Show Up: Amber Eagle at Galveston Arts Center

Monja Coronada (“crowned nun”) paintings are portraits of nuns completed either at the profession of their vows or upon their deaths. In these portraits, they are decorated with enormous headdresses made of flowers. For many of these nuns, being cloistered was their only chance at an independent life as a woman. “They hold a certain potency,” said artist Amber Eagle, recalling the multifaceted sources of inspiration behind her work. “I made portraits inspired by the monja coronada out of sugar and was imagining what would be inside these huge flower crowns and where their journey beyond might take them.”

Amber Eagle, Spotted, gouache on paper, 9 x 12, Photo courtesy of the artist.

Eagle’s work, on view in the exhibition Nap Dreams at Galveston Arts Center Nov. 23-Feb.23 2020, is driven by and builds upon Mexican folkloric themes integrated with ephemeral forms of celebration—prize ribbons, cake decorations, bouquets, and more.

“My fascination with ephemeral beauty began in the fifth grade,” Eagle said. “I stayed up all night with my mom to make cast-sugar peek-in Easter eggs for my class, which they loved so much they promptly ate them.” From there, her fascination grew to include other such forms of celebratory ephemera.

“The ephemera offer clues as to what to do, and my pieces develop as materials and imagery begin to tell me a story as I go along.”

After visiting a bakery in Mexico City with three stories of display cakes up to 10 tiers each, Eagle’s fascination with celebration began to amalgamate with her interest in local lore.

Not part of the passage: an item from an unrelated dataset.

First-principles data

At the r2SCAN level, an Ag-on-Ru substitution (site 2 of 3) in V2Mn3Ru3 intermetallic in R3m (1 out of 12) (remark: doubtful) shows a mean density of states in a window of roughly ±0.4 eV centred on EF of 0.713 states/eV per atom, a spin polarization near the Fermi level of 21.44 %, a cell spin magnetic moment of 27.89 Bohr magnetons and a largest on-site spin moment of 3.830 Bohr magnetons. At the PBEsol level, a Be-on-Si substitution (site 1 of 2) in orthorhombic FeSi2 (6.25% Be doping) (remark: doubtful: the moment doesn't fit the electron count, so bands are partly filled on this k-mesh) shows a cell spin magnetic moment of 1.671 Bohr magnetons and a largest on-site spin moment of 0.357 Bohr magnetons. According to r2SCAN+SOC, S substituting for Se (next to 1 Mg and 3 Sc) in MgYSc4Se8 in R3m (1 in 16) (remark: doubtful: it includes the strain energy of another functional's geometry) has a substitutional energy of -0.3 eV. At the r2SCAN+SOC level, a neutral C interstitial in ZrCu4Al8 in Immm (26-atom cell, from the pure elements) (remark: doubtful: it includes the strain energy of another functional's geometry) shows a formation energy E_f of 0.8 eV. According to LDA, a 2D sheet of As2O3 in C2 (1-layer slab) has a hole conductivity effective mass (directional harmonic mean) of 1.171 m_e. At the r2SCAN level, an Al-on-Pt substitution in platinum telluride (PtTe) in R-3m (1 out of 14) shows a mean density of states in a window of roughly ±0.4 eV centred on EF of 0.459 states/eV per atom. According to PBEsol, a neutral Al vacancy defect (next to 8 Al and 4 Ti) in TiAgAl2 intermetallic in P4mm (32-site supercell) has a mean density of states in a window of roughly ±0.4 eV centred on EF of 0.624 states/eV per atom. At the PBEsol level, a Pd-on-Si substitution in Ti3SiO8 in P2/m (1 out of 4) shows a substitutional energy of 6.5 eV. At the HSE06 level, a (100) slab of potassium thallium sulfide (KTlS) in P21/m (slab thickness = 22.2 Å) shows a specific surface energy of 0.2 J/m^2. At the HSE06 level, a (311) slab of fcc Ir in Fm-3m (slab thickness = 10.4 Å) shows a WF of 5.3 eV. Experiment gives Ir (Fm-3m) a work function of 5.3 eV (clean surface in vacuum). At the r2SCAN level, a (11-20) slab of PbMgSSe in P-6m2 (slab thickness = 8.0 Å) shows an ionisation energy of 5.4 eV. At the PBEsol level, Y2ScIn2 intermetallic in P4/mbm shows a mean density of states in a window of roughly ±0.2 eV centred on EF of 0.966 states/eV per atom. According to SevenNet-0 (machine-learned potential), La3RhNi2Sn3 intermetallic in P-62m has a formation energy from the elements of -0.7 eV per atom. According to WC, a (10-10) slab of ReB2-type RuB2 (slab thickness = 7.5 Å) (remark: doubtful: it includes the strain energy of another functional's geometry) has a specific surface energy of 2.7 J/m^2. At the r2SCAN level, a neutral native Ga interstitial in indium gallium nitride (In3GaN4) in Cm (32-site supercell) shows a maximum displacement of a host atom from its unrelaxed position of 0.633 Å. According to vdW-DF2, lithium scandium ruthenium oxide (LiSc2RuO6) in P21/c (remark: not the ground state) has a largest on-site spin moment of 1.942 Bohr magnetons. At the PET-OMAD-S (machine-learned potential) level, Ga2Tl2S3Se in Pm shows a mean atomic volume of 23 Å^3/atom. According to HSE06, a (010) slab of indium aluminum phosphide (In3Al2P5) in C2/m (slab thickness = 3.7 Å) has a computed smallest valence-to-conduction band gap at the same k-point of 0.721 eV. In the lab, In3Al2P5 (alloy, P63mc) shows a band gap of 2.23 eV (nanostructure, 300 K, photoluminescence). At the optB86b-vdW level, a sheet of La2PbI2 in P-3m1 (1 layer) shows an electron affinity of 4.2 eV. At the r2SCAN+D3(BJ) level, molybdenum nitride (MoN) in P3m1 shows a mean density of states in a window of roughly ±0.4 eV centred on EF of 0.543 states/eV per atom. According to BEEF-vdW, a neutral P vacancy defect (site 2 of 2) in Ta5As2P3 in P-6m2 (30-atom supercell, referenced to the pure elements) (remark: doubtful: it includes the strain energy of another functional's geometry) has a formation energy E_f of 4.4 eV. At the HISS level, a vanadium-on-Ta substitution in TaZrS2Te2 in P3m1 (1 out of 4) shows a cell spin magnetic moment of 3.199 Bohr magnetons and a largest on-site spin moment of 2.522 Bohr magnetons. At the PBEsol level, tungsten molybdenum carbide (WMoC) in Pca21 shows a formation energy from the elements of -0.2 eV per atom. According to PET-MAD-S 1.6 (machine-learned potential), a neutral B interstitial in ScRhZn4 in F-43m (24-atom cell, from the pure elements) (remark: doubtful) has a formation energy E_f of 2.1 eV. At the r2SCAN+D4 level, a Se-on-F substitution in Cs3SO4F in P-43m (1 out of 4) shows a cell spin magnetic moment of 1 Bohr magnetons. At the optB88-vdW level, a (100) slab of SrCo2Ga2 intermetallic in P4/nmm (slab thickness = 10.4 Å) (remark: doubtful: it includes the strain energy of another functional's geometry) shows a specific surface energy of 1.3 J/m^2. At the HSE06 level, a (110)-cut slab of TaMn intermetallic (thickness ≈ 13 Å) shows a mean density of states in a window of roughly ±0.2 eV centred on EF of 0.366 states/eV per atom. According to HSE12, a (100)-cut slab of Co2PtNi3Al6 intermetallic (~12 Å thick ({102} of the parent tetragonal lattice)) has a computed electronic band gap of 0.0 eV. According to PBEsol, CeNbO4 in C2/c has a magnetization M of 0.2 μB per atom. According to PBEsol, Li4Sr4BiSb3 in I4mm has a B0 of 35 GPa. At the optPBE-vdW level, ThCs2H2S4 in P-1 (remark: doubtful: it includes the strain energy of another functional's geometry) shows a formation energy from the elements of -1.4 eV per atom. According to HSE06, a (100) slab of AgIBr2 in C2/m (slab thickness = 7.4 Å) has an electron affinity of 4.6 eV.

Inspired by these massive baked goods, she applied for and received a grant that allowed her to research fiestas and sugarcraft in Mexico. “I went all over the country based on fiesta dates and worked with Alfenique artists (day of the dead sugarcraft). From then on, she would save up and spend as much time as possible in Oaxaca, Chiapas, and other states, eventually meeting her husband and staying in his hometown of San Miguel de Allende.

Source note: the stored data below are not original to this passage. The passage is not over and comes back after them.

TiMnFePt (space group F-43m, #216) was studied in DFT-PBEsol, where its lowest q = 0 optical phonon frequency ν_opt (minus sign if imaginary) equals 178.6 1/cm.

A sheet of CuSO4 (space group P21/m) (1 layer) was studied in r²SCAN+D4 (remark: not the ground state), where its maximum spin magnetic moment on a single atom equals 0.670 μB.

Sr2SiGeF2 (space group Cm) was studied in hybrid DFT (HSE06), where its V/N equals 20.6 Å³ per atom.

The (010) surface plane of InAl2As3 (space group Cc, #9) (d_slab = 18.5 Å) was studied in SOGGA, where its calculated energy band gap equals 0.95 eV.

A neutral Va_Si center in V4C2Si (space group Cmcm, #63) (supercell size: 42 atoms, reference: pure elements) was studied in DFT (r2SCAN), where its formation energy E_f equals 1.99 eV.

Within DFT-PBEsol, YMnVSi2 (space group I-4m2, #119) (remark: doubtful) is found to have a V/N of 15.6 Å³ per atom.

Within r²SCAN+D3(BJ), Mo4S2Se5Te (space group Pm, #6) is found to have a lattice constant a of 5.701 angstrom, a length of lattice vector b of 3.295 angstrom and a cell length c of 13.08 angstrom.

Within DFT-PBEsol, the (100) surface of CoPt4Cu5 (space group P-1) (8.5 Å film) is found to have a surface energy of 2.13 J/m².

An In_Co center (site 1 of 2) in Co3Se4O10Cl2 (space group C2/m, #12) (1/6 substitution) was studied in vdW-DF2, where its maximum spin magnetic moment on a single atom equals 2.495 μB.

A two-dimensional structure of MnNiS4 (space group C2/m, #12) (1-layer slab) was studied in r²SCAN+rVV10, where its CBM depth below vacuum equals 5.85 eV.

Within DFT (r2SCAN), a Ge_V center in Ba3V2O8 (space group R-3m, #166) (1/8 substitution) is found to have a substitution energy of 5.94 eV.

Ta2W2S7Te (space group P1, #1) was studied in DFT (LDA), where its electronic density of states near the Fermi level (within about 0.4 eV) equals 0.468 states/eV per atom.

Within DFT (LDA), a neutral Hf_Pt center (site 2 of 2) in HfTiPt2Se8 (space group C2, #5) (supercell size: 36 atoms, reference: pure elements) (remark: doubtful: it includes the strain energy of another functional's geometry) is found to have a formation energy E_f of -2.86 eV.

Ga substituting for Pt in PtBr2I2 (space group C2/m) (1 in 5) was studied in HSE06+D3(BJ), where its calculated maximum bandgap in the neighbourhood of the Fermi energy equals 1.220 eV and its calculated energy gap between occupied and unoccupied states equals 0.000 eV.

A Pb_In center in La3RuIn (space group R3c, #161) (1/6 substitution) was studied in DFT-PBEsol, where its substitution energy equals -0.32 eV.

A (0001) thin film of Ge3N4 (thickness ≈ 8 Å, As substituted for the outermost N) was studied in DFT (r2SCAN), where its calculated smallest direct gap equals 1.303 eV.

A neutral O_i center in Sc3InGaN5 (space group R3m, #160) (supercell size: 40 atoms, reference: pure elements) was studied in r²SCAN+D3(BJ)-ATM (remark: doubtful: it includes the strain energy of another functional's geometry), where its formation energy E_f equals 0.81 eV.

Within hybrid DFT (HSE06), a (110) thin film of HfTiCu (thickness ≈ 11 Å, Au substituted for the outermost Cu) (remark: doubtful) is found to have a WF of 4.02 eV.

A neutral Pt-on-Ru antisite (6-fold site) in La8Ru3Pt2 (space group P-1) (26-atom cell, from the pure elements) was studied in DFT (r2SCAN), where its formation energy E_f equals -1.90 eV.

φ-AgIn2 (space group I4/mcm) was studied in HISS, where its electronic density of states near the Fermi level (within about 0.4 eV) equals 0.340 states/eV per atom.

Within DFT (r2SCAN), the (001) surface of In3Te (space group Pnma) (6.5 Å film) (remark: doubtful) is found to have a surface energy of 0.25 J/m².

Ca2MgCu3Sn4 (space group C222) was studied in DFT (r2SCAN), where its lattice constant a equals 6.181 angstrom, its length of lattice vector b equals 6.203 angstrom and its cell length c equals 11.54 angstrom.

The (101) surface plane of ZrTiPd (space group P4/mmm, #123) (d_slab = 12.2 Å) was studied in hybrid DFT (HSE06), where its WF equals 3.15 eV.

SrRh2 (space group P6_3/mmc, #194) was studied in hybrid DFT (HSE06), where its electronic density of states near the Fermi level (within about 0.4 eV) equals 0.629 states/eV per atom.

Al2PAs (space group R3m, #160) was studied in DFT (r2SCAN), where its lattice constant a equals 3.940 angstrom and its cell length c equals 77.24 angstrom.

Within DFT-PBEsol, Pt2PdGe (space group C2/m, #12) is found to have an electronic density of states near the Fermi level (within about 0.4 eV) of 0.319 states/eV per atom.

A C_Si center (site 6 of 9) in Si (space group P2_1/m, #11) (1/36 substitution) was studied in RS-DDH, where its calculated maximum bandgap in the neighbourhood of the Fermi energy equals 0.861 eV and its calculated energy gap between occupied and unoccupied states equals 0.861 eV. In experiments on undoped Si (diamond cubic, Fd-3m), the band gap is 1.1 eV.

AsO2 (space group Pnma, #62) was studied in HSE06+D3, where its calculated smallest direct gap equals 5.746 eV.

A S_O center in AgNCO (space group R-3, #148) (1/6 substitution) was studied in DFT-PBEsol, where its substitution energy equals 0.82 eV.

A Se_O center (site 2 of 3) in SrTa4O11 (space group P6_322, #182) (1/22 substitution) was studied in TASK, where its calculated maximum bandgap in the neighbourhood of the Fermi energy equals 3.084 eV and its calculated energy gap between occupied and unoccupied states equals 3.084 eV.

A neutral v_Ba center in Ba2Cu4SnGe3 (space group P-4m2, #115) (supercell size: 30 atoms, reference: pure elements) was studied in hybrid DFT (HSE06) (remark: doubtful: it includes the strain energy of another functional's geometry), where its formation energy E_f equals 3.60 eV.

Within r²SCAN+SOC, the (101) surface plane of CaLaCo4P4 (space group P4/mmm, #123) (d_slab = 3.5 Å) is found to have a surface energy of 1.31 J/m².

Eagle’s work carries with it a deep sense of lore. The narratives are constructed quite literally and displayed like dioramas within her sculptures—a woman nude in a garden of pink roses, a torso lifted on its hands severed like the stumps surrounding it, a snake-like creature with an oddly human face sticking its tongue out at the viewer.

Amber Eagle, NB2049, 2009, Sugar, mixed media, 24″ round x 13″ tall. Photo courtesy of the artist.

“I’ve read a lot about saints and indigenous culture, being inspired by Huichol and Mayan folklore in particular,” she explained. “The imagery produced by the intersection of Catholic and indigenous culture is fascinating in its surreal combinations like peyote buttons on churches built by the indigenous for the Spanish.”

Referencing her piece Lady of Highway 101, Eagle recalled the 14-hour drive back and forth between Houston and Mexico. “I noticed a spot on the highway in the middle of the desert, Joshua trees as far as you can see, where there were always a lot of trucks parked. It turns out it’s the prostitute area.”

The piece is a woman, her hair bundled up with three flowers and large golden hoops dangling from her ears. She wears a red bodice leading into an ornate, flowing skirt. Her hands pull it apart to reveal a series of cut outs, each featuring a cab of a semi-truck. These trucks carry over into another work, titled Lady of Transportation.

Amber Eagle, Drum Major Nagas, gouache on paper, 15 x 26. Photo by Andi Valentine.

“While crossing the Reforma roundabout in Mexico City, the name Lady of Transportation flashed in my head,” she recalled. “As I worked on the idea in miniature sculpture form, I realized she could only exist life-size—made of car parts.” As she scaled the piece up, she utilized a semi-truck as the base for her giant skirt, which Eagle could drive from atop when the space isn’t occupied by a saint figure of her own image, carved by Miguelangel Almanza.

“Mexico in all its baroque glory and traditions has really expanded my worldview,” Eagle continued. “The ingenuity of the folk, indigenous, and fine artists changed my frame of reference for what art can be.” This shift has changed her perspective on the city of Houston, to which she recently returned, as well—citing the magnificence of oil refineries, popping out of the ground like temples for the sacred spots of crude oil.

Her recent series “Diosas Crudas,” or crude goddesses, was inspired by a nude painting over a bar in Big Bend. “My goddesses are protectors of their realm—naked, vulnerable, and at peace with their environment—be it a nuclear reactor, fracking flares  or pure space,” Eagle said. “They are evolutionary creatures, evolved to meet their environmental requirements.”